The US has announced new sanctions against Russia’s two largest oil companies, signalling a major shift in Donald Trump’s approach to ending the war in Ukraine. The measures taken against Rosneft and Lukoil mark the first time the US has sanctioned Russia since Trump’s return to office in January.

The US treasury secretary, Scott Bessent, said the sanctions were needed because of “Putin’s refusal to end this senseless war” and that the companies targeted were responsible for funding the Kremlin’s “war machine”. He said that the US was also prepared to take further action.

Trump has called the sanctions “tremendous”, but experts remain split on how effective they will be in slowing Russia’s war and bringing Vladimir Putin to the negotiating table – with many saying it will come down to how aggressively the US enforces them.

What has been announced?

The sanctions announced by the Treasury will see all assets belonging to Rosneft and Lukoil in the US frozen, while at the same time US companies and individuals will be barred from doing business with them. The measures also include sanctions against dozens of subsidiaries of the companies.

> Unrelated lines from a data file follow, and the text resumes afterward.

state's. Other methods' spins are given where their lowest configuration's differs. A dipole is positive if the second atom's end is. The next configuration's energy is over the lowest's, and is given only where one that was run lies within 1 eV, other than by the coupling of its spins alone.", "values": [{"distance_Å": 0.25, "screening": 0.177, "electrons": "28 σ, 28 π, 12 δ, 1 φ", "spin": 1, "S²": 0.75, "highest_filled_level_eV": -2.12, "dipole_D": 0.12, "starts_tried": 8}, {"distance_Å": 0.3, "screening": 0.139, "electrons": "29 σ, 28 π, 12 δ", "spin": 1, "S²": 0.76, "highest_filled_level_eV": -3.91, "dipole_D": 0.99, "starts_tried": 6}, {"distance_Å": 0.35, "screening": 0.109, "electrons": "29 σ, 28 π, 12 δ", "spin": 1, "S²": 0.76, "highest_filled_level_eV": -3.63, "dipole_D": 0.88, "starts_tried": 6}, {"distance_Å": 0.4, "screening": 0.0867, "electrons": "29 σ, 28 π, 12 δ", "spin": 1, "S²": 0.75, "highest_filled_level_eV": -3.39, "dipole_D": 0.87, "starts_tried": 6}, {"distance_Å": 0.45, "screening": 0.0701, "electrons": "29 σ, 28 π, 12 δ", "spin": 1, "S²": 0.75, "highest_filled_level_eV": -3.3, "dipole_D": 1.19, "next_configuration_eV": 0.46, "starts_tried": 15}, {"distance_Å": 0.5, "screening": 0.0574, "electrons": "29 σ, 28 π, 12 δ", "spin": 1, "S²": 0.75, "highest_filled_level_eV": -3.05, "dipole_D": 2.09, "spin_in_other_methods": {"Hartree–Fock": 3}, "next_configuration_eV": 0.21, "starts_tried": 20}, {"distance_Å": 0.6, "screening": 0.0389, "electrons": "30 σ, 29 π, 10 δ", "spin": 3, "S²": 3.77, "highest_filled_level_eV": -3.54, "dipole_D": -3.22, "spin_in_other_methods": {"Hartree–Fock": 5}, "next_configuration_eV": 0.54, "starts_tried": 20}, {"distance_Å": 0.7, "screening": 0.0251, "electrons": "30 σ, 30 π, 9 δ", "spin": 3, "S²": 3.78, "highest_filled_level_eV": -3.9, "dipole_D": -2.48, "next_configuration_eV": 0.46, "starts_tried": 24}, {"distance_Å": 0.8, "screening": 0.0164, "electrons": "30 σ, 30 π, 9 δ", "spin": 3, "S²": 3.79, "highest_filled_level_eV": -4.01, "dipole_D": -2.43, "next_configuration_eV": 0.78, "starts_tried": 21}, {"distance_Å": 0.9, "screening": 0.0109, "electrons": "30 σ, 30 π, 9 δ", "spin": 3, "S²": 3.8, "highest_filled_level_eV": -4.17, "dipole_D": -2.67, "next_configuration_eV": 0.58, "starts_tried": 22}, {"distance_Å": 1.0, "screening": 0.00739, "electrons": "30 σ, 30 π, 9 δ", "spin": 3, "S²": 3.81, "highest_filled_level_eV": -4.23, "dipole_D": -2.82, "next_configuration_eV": 0.04, "starts_tried": 23}, {"distance_Å": 1.1, "screening": 0.00495, "electrons": "30 σ, 29 π, 10 δ", "spin": 3, "S²": 3.8, "highest_filled_level_eV": -3.33, "dipole_D": 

0.9075], ["Be", 0.8026, 0.9798, 0.9564], ["O", 0.1206, 0.3881, 0.7365], ["O", 0.8153, 0.0698, 0.7765], ["O", 0.881, 0.8349, 0.8217], ["O", 0.514, 0.0846, 0.9046], ["O", 0.5661, 0.3853, 0.7469], ["O", 0.4997, 0.0086, 0.6752], ["O", 0.8636, 0.6402, 0.7874], ["Be", 0.5972, 0.2971, 0.8759], ["O", 0.0181, 0.3571, 0.8606], ["Zr", 0.7755, 0.5188, 0.9304], ["Be", 0.2215, 0.703, 0.8832], ["Be", 0.7009, 0.7307, 0.6908], ["Zr", 0.1699, 0.5167, 0.8331], ["O", 0.7306, 0.0677, 0.8973], ["Be", 0.5235, 0.5405, 0.9209], ["Zr", 0.7586, 0.4453, 0.7692], ["O", 0.8422, 0.6054, 0.8504], ["O", 0.6018, 0.2946, 0.6785], ["Zr", 0.2888, 0.4796, 0.7028], ["O", 0.2031, 0.6128, 0.9132], ["O", 0.3572, 0.6943, 0.9627], ["O", 0.945, 0.5624, 0.9081], ["O", 0.6011, 0.5682, 0.844], ["Be", 0.2148, 0.9301, 0.8732], ["Be", 0.4577, 0.127, 0.6873], ["O", 0.2353, 0.7904, 0.7475], ["Zr", 0.5425, 0.7121, 0.8264], ["Be", 0.9044, 0.8281, 0.9429], ["O", 0.0988, 0.3893, 0.7934], ["O", 0.8531, 0.6856, 0.9595], ["Zr", 0.1534, 0.249, 0.7623]]}, "definitions": "The barrier for holes is the channel's valence edge less the insulator's, and that for electrons is the insulator's conduction edge less the channel's. By our own rule, the glass's valence edge passes over one filled level for every 20 anions, which in oxides usually puts it 0.2 to 0.7 eV under the highest, and with nitrogen can put it further. Its conduction edge passes over up to as many empty levels that are spread over fewer than ten atoms.", "run_times": ["r²SCAN and HSE06 on the channel's crystal (4 atoms): 11 s on 16 vCPUs (Intel Xeon).", "melt, quench and vibrations of the glass with PET-MAD, 6 runs (115 atoms): 1,049 to 3,280 s each on 4 vCPUs (AMD EPYC, Intel Xeon).", "r²SCAN relaxation of the glass in the DFT code, 6 runs (115 atoms): 118 to 645 s each on 16 vCPUs (AMD EPYC, Intel Xeon).", "levels of the glass in the DFT code, once with HSE06 and twice with dielectric-dependent PBE0, 6 runs (115 atoms): 189 to 731 s each on 16 vCPUs (AMD EPYC, Intel Xeon).", "melt and quench of the insulator on the channel with PET-MAD, 10 runs (297 atoms): 646 to 1,842 s each on 16 vCPUs (AMD EPYC, Intel Xeon).", "r²SCAN relaxation of the stack in the DFT code, 10 runs (387 atoms): 262 to 684 s each on 16 vCPUs (AMD EPYC, Intel Xeon)."]}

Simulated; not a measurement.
{"formula": "ZnCr2O4", "space_group": "Fd-3m", "property": "relaxed structure and ground state", "method": {"name": "r²SCANh", "program": "dft", "in_general": "The crystal is relaxed with density functional theory in a plane-wave PAW code, using r²SCANh, a hybrid of r²SCAN with a tenth of exact exchange, with spin. DFT starts from a learned potential's guess (PET-MAD or PET-OMat) where that lies near the starting structure, and from the starting structure too where the guess goes far. A few collinear magnetic orders are tried wherever a moment survives, and the relaxation keeps the starting symmetry unless such an order lowers it. All this is at 0 K, for perfectly ordered crystals, without zero-point energy, spin–orbit coupling, a Hubbard U or long-range dispersion forces. Here r²SCAN relaxes each crystal first and searches its magnetic orders. r²SCANh then relaxes it again on a coarser k-mesh, and its energy is corrected to the usual mesh by the change that r²SCAN shows between the two. That leaves an error of about 2 meV per atom in an insulator, and up to 20 in a metal. Where both functionals give a crystal no moments and a gap of over 0.15 eV, and r²SCAN shows that the coarser mesh displaces its structure, that is corrected in the same way."}, "values": {"volume_Å3_per_atom": 10.23, "density_g_per_cm3": 5.41, "formation_energy_eV_per_atom": -2.355, "band_gap_eV": 4.04, "least_direct_gap_eV": 4.04, "magnetic_order": "antiferromagnetic", "net_spin_moment_μB_per_formula_unit": 0.0, "largest_atomic_spin_moment_μB": 2.44}, "structure": {"origin_choice": 2, "cell": {"a": 8.304}, "sites": [["Zn", "8a", 0.125, 0.125, 0.125], ["Cr", "16d", 0.5, 0.5, 0.5], ["O", "32e", 0.2613, 0.2613, 0.2613]], "relaxed_in": "r²SCANh", "starting_structure": "a measured one from the Crystallography Open Database", "before_relaxation": {"space_group": "Fd-3m", "origin_choice": 2, "cell": {"a": 8.329}, "sites": [["Zn", "8a", 0.125, 0.125, 0.125], ["Cr", "16d", 0.5, 0.5, 0.5], ["O", "32e", 0.2666, 0.2666, 0.2666]]}}, "measured": ["Measured at 298 K: a = 8.329 Å (Levy, American Mineralogist, 2005; COD 9003703). The relaxed volume is 0.9% smaller. In the measured cell, the relaxed fractional coordinates put every atom within 0.08 Å of its measured place."], "notes_on_the_results": {"notes": ["Relaxed ZnCr₂O₄: space group Fd-3m, 14 atoms in the primitive cell, 10.23 Å³ per atom, 5.41 g/cm³", "Neighbours: Zn has 4 O at 1.96 Å [ZnO₄ tetrahedron]. Cr has 6 O at 1.99 Å [CrO₆ octahedron, angles 84 to 96°]. O has 1 Zn at 1.96 Å and 3 Cr at 1.99 Å. The shortest Cr–Cr distance is 2.94 Å, Zn–Cr 3.44 Å and Zn–Zn 3.60 Å.", "Formation energy: −2.355 eV per atom, from hcp Zn (space group P6_3/mmc), antiferromagnetic bcc Cr (space group Im-3m) and O₂ molecules.", "Magnetism: antiferromagnetic, with no net moment. Spins are opposed in 2/3 of the Cr–Cr pairs at 2.94 Å. The spins form (210) layers 0.9 Å apart, two up and two down. The moments within atomic spheres, whose radii are about 0.4 of each atom's shortest bond and so grow with it, are Cr ±2.44 μB. r²SCAN searched the magnetic orders from six collinear starts, and its best with opposed spins was then relaxed in r²SCANh, as were parallel spins. In r²SCANh it lies 28 meV per Cr below them. In r²SCAN itself, the best order with opposed spins lies 38 meV per Cr below parallel spins.", "This order strains the crystal by up to 0.3%, which is averaged out in the structure above.", "r²SCAN had relaxed the crystal to 10.27 Å³ per atom.", "Band gap (r²SCANh): 4.04 eV, direct. That is in the zone of the magnetic cell, which is twice as large as the crystal's primitive cell and folds its bands. On this structure r²SCAN's gap is 2.64 eV, and direct."]}, "run_times": {"this_calculation": ["r²SCAN single point, 11 runs: from 2 s (14 atoms, 4×4×4 k-mesh, light settings) to 41 s (28 atoms, 32 k-points, spin-polarised) on 4 vCPUs (Intel Xeon), summing to 2.7 min.", "r²SCAN single point, 2 runs (28 atoms, 150 k-points, spin-polarised): 26 to 36 s each on 16 vCPUs.", "r²SCAN relaxation (14 atoms, 4×4×4 k-mesh, spin-polarised, 5 steps): 27 s on 4 vCPUs (Intel Xeon).", "r²SCAN relaxation, 2 runs (28 atoms, 36 k-points, spin-polarised, 5 steps): 2.2 to 2.4 min each on 16 vCPUs (Intel Xeon).", "r²SCANh single point, 5 runs (spin-polarised): from 33 s (14 atoms, 4×4×4 k-mesh) to 6.6 min (28 atoms, 32 k-points) on 16 vCPUs (Intel Xeon), summing to 16 min.", "PBEsol+U single point, 2 runs (spin-polarised): 8 s (14 atoms, 16 k-points) and 29 s (28 atoms, 8 k-points) on 4 vCPUs (Intel Xeon).", "r²SCANh relaxation, 2 runs (spin-polarised, 4 steps): 7.5 min (14 atoms, 4×4×4 k-mesh) and 23 min (28 atoms, 32 k-points) on 16 vCPUs (Intel Xeon).", "r²SCAN single point with band energies, 3 runs (28 atoms, 150 k-points, spin-polarised): from 41 s (bands at 19 k-points) to 3.4 min (bands at 65 k-points) on 16 vCPUs (Intel Xeon), summing to 6.1 min.", "Together these used 16 vCPU-hours."]}}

The US is also threatening secondary sanctions on foreign financial institutions that do business with Rosneft and Lukoil – which could include banks that facilitate sales of Russian oil in China, India and Turkey.

Rosneft and Lukoil are the two largest oil companies in Russia and account for nearly half of Russia’s crude oil exports, according to Bloomberg. Both companies were sanctioned by the UK last week, and on Thursday the EU will also announce a raft of new sanctions against Russia.

Why now?

On the campaign trail in 2024, Trump claimed he would end the Ukraine war “in 24 hours” if elected. But since returning to the White House, he has found the task more difficult than he envisioned. His commitment to the war has flip flopped – from stating last month that Ukraine could regain all the land lost since the 2022 invasion, to this week suggesting the country’s Donbas region should be carved up in a way that would leave most of it under Russian control.

This week, Trump abruptly pulled out of a planned second summit with Putin, amid reports his administration was frustrated by preconditions set for the meeting by the Russian side. By Wednesday, his impatience was evident, as he told “every time I speak with Vladimir, I have good conversations, and then they don’t go anywhere.”

Trump has been resisting pressure from allies in Congress to impose further sanctions, but Russia’s unwillingness to shift its position – along with sustained lobbying from European – appears to have changed his calculations.